Excerpted text: Begin

You are browsing the docs for the snapshot version of Nexus, the latest release is available here
Graph analytics
Graph analytics is a feature introduced by the graph-analytics
plugin and rooted in the /v1/graph-analytics/{org_label}/{project_label}
collection.
It runs for each project and it parses and breaks down non-deprecated resources to analyse their structure. For each of these resources, it extracts the following information:
- Its properties: their path and the type of the associated value
- Its relationships, that is to say the other resources in the same project it points to.
When reading graph analytics, the caller must have resources/read
permissions on the current path of the project or the ancestor paths.
Please visit Authentication & authorization section to learn more about it.
Graph analytics indexing routines are also subject to passivation.
Please visit Passivation section to learn more about it.
The described endpoints are experimental and the responses structure might change in the future.
Fetch relationships
Obtains all the @type relationships and their counts - defined by nodes and edges - existing on a project.
The edges are the properties linking different nodes, and the nodes are the resources containing a certain @type.
GET /v1/graph-analytics/{org_label}/{project_label}/relationships
Example
- Request
-
source
curl "http://localhost:8080/v1/graph-analytics/myorg/myproj/relationships"

Excerpted text: End

## What you have to do
Using the page on graph analytics, answer these:
(a) Which permissions must a caller have when reading graph analytics?
(b) What might change in the future, given that the described endpoints are experimental?
(c) In the section "Fetch relationships", what are the edges said to be?

Excerpted data: Begin

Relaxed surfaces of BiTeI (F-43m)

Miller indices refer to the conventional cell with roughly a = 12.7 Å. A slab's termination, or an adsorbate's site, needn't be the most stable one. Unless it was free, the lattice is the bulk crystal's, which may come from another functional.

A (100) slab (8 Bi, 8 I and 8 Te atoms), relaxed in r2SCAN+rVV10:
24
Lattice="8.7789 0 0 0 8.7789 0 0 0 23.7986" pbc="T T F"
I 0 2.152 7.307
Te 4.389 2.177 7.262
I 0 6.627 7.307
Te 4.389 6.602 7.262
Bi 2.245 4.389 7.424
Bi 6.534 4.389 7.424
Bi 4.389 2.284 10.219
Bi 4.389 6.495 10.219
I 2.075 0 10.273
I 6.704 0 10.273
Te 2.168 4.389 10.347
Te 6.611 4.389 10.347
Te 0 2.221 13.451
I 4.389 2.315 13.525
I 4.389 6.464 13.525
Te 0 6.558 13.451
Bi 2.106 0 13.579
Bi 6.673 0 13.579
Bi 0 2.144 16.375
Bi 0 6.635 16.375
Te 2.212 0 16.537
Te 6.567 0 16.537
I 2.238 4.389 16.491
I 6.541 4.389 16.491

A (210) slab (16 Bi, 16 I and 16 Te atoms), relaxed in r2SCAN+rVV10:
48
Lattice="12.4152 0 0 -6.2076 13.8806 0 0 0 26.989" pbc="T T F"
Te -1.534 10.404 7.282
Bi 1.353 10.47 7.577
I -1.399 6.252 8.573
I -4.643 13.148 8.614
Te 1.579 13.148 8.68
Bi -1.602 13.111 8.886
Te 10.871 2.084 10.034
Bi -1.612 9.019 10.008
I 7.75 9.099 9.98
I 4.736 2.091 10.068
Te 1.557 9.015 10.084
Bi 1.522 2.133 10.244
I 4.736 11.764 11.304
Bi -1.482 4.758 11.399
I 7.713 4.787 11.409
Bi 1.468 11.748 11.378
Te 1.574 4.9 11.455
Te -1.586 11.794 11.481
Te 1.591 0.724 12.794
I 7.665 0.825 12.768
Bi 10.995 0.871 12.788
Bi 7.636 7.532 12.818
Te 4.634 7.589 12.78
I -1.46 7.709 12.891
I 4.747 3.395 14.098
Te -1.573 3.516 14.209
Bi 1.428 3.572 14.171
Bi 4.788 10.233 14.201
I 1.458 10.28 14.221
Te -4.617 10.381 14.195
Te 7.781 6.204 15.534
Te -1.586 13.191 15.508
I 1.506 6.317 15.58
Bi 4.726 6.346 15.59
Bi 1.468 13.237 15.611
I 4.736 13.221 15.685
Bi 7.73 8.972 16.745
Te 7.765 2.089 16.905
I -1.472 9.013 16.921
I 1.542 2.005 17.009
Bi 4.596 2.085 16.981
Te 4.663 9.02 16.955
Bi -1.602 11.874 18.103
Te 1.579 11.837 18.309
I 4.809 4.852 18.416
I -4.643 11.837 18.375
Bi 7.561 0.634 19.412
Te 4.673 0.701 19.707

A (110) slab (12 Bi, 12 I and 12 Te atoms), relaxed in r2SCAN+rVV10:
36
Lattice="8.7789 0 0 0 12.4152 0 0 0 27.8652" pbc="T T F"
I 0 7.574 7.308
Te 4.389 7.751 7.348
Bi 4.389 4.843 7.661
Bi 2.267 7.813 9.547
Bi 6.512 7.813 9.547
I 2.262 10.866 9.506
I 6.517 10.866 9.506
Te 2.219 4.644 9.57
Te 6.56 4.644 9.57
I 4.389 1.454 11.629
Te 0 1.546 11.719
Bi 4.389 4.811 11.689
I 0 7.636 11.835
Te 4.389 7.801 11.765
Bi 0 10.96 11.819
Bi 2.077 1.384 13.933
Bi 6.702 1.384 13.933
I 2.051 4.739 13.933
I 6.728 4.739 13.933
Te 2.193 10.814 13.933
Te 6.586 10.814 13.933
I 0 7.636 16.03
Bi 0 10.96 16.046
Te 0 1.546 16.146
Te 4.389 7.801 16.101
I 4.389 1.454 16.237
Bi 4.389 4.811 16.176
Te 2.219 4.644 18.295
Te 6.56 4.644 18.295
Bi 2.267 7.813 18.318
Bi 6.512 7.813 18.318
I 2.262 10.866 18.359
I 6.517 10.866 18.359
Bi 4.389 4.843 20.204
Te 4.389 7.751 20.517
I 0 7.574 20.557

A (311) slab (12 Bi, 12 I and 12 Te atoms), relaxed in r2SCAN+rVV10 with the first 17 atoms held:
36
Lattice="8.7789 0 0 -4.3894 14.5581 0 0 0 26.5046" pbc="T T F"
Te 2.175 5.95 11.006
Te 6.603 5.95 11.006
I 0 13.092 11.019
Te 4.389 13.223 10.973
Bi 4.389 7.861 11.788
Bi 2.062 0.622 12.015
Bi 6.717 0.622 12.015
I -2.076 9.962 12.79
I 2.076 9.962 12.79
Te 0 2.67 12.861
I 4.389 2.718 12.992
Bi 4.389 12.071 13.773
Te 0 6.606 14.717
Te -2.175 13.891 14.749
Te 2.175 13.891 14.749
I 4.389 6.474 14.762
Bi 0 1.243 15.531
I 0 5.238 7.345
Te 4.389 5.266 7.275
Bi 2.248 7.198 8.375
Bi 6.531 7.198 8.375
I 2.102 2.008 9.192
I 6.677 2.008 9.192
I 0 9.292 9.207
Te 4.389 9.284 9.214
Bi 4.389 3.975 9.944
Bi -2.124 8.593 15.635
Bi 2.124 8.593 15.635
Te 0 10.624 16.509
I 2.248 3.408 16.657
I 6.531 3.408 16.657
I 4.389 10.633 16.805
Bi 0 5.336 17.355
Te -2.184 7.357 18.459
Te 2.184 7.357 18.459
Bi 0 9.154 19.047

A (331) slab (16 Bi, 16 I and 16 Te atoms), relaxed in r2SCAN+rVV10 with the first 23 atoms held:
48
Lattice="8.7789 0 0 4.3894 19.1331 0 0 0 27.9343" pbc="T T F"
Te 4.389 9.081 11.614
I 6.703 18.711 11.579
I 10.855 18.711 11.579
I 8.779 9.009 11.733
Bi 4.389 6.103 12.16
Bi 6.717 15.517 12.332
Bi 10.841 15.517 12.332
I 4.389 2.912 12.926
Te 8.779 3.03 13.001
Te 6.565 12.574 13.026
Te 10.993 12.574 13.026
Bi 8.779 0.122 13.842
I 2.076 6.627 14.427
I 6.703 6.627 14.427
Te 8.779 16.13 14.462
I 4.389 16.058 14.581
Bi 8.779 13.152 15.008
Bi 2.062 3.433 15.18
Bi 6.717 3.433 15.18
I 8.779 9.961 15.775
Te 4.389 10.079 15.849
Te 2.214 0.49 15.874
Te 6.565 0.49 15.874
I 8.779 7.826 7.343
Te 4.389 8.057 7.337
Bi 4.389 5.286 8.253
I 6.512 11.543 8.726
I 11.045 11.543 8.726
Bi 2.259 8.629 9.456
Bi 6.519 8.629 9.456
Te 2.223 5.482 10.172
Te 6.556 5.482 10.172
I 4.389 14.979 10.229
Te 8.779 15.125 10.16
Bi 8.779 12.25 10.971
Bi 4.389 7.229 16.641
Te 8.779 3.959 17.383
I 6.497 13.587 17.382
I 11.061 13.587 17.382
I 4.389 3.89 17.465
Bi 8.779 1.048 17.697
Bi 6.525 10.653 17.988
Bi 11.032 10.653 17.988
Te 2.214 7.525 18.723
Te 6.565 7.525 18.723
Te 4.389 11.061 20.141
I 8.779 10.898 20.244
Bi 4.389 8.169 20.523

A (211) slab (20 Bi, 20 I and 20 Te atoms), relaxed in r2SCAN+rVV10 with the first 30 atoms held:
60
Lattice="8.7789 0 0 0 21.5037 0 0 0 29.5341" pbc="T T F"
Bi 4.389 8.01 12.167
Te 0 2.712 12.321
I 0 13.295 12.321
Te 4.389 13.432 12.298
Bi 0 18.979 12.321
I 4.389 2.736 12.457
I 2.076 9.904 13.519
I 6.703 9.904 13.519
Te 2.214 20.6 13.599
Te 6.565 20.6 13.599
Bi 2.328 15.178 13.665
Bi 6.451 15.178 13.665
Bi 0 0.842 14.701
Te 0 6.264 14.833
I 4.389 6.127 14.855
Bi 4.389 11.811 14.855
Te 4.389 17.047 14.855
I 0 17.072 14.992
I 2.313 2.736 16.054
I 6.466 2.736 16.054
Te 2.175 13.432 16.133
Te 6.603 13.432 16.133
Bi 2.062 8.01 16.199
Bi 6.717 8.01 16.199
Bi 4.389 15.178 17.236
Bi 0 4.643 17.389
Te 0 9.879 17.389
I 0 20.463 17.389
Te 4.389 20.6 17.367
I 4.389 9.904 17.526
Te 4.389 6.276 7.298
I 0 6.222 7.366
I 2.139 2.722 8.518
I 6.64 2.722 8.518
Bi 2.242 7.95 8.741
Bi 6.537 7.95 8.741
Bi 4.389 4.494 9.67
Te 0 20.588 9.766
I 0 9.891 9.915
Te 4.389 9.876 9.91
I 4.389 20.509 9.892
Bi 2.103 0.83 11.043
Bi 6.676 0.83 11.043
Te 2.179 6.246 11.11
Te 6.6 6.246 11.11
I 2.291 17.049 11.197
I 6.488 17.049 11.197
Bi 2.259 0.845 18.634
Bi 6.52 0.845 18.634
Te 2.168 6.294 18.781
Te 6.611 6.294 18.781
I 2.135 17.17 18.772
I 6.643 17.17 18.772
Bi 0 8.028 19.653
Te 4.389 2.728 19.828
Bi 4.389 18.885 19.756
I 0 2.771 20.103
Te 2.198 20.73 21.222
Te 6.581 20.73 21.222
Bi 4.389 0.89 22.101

Excerpted data: End

## Response area
(a) resources/read permissions on the current path of the project or the ancestor paths.
(b) The responses structure.
(c) The properties linking different nodes.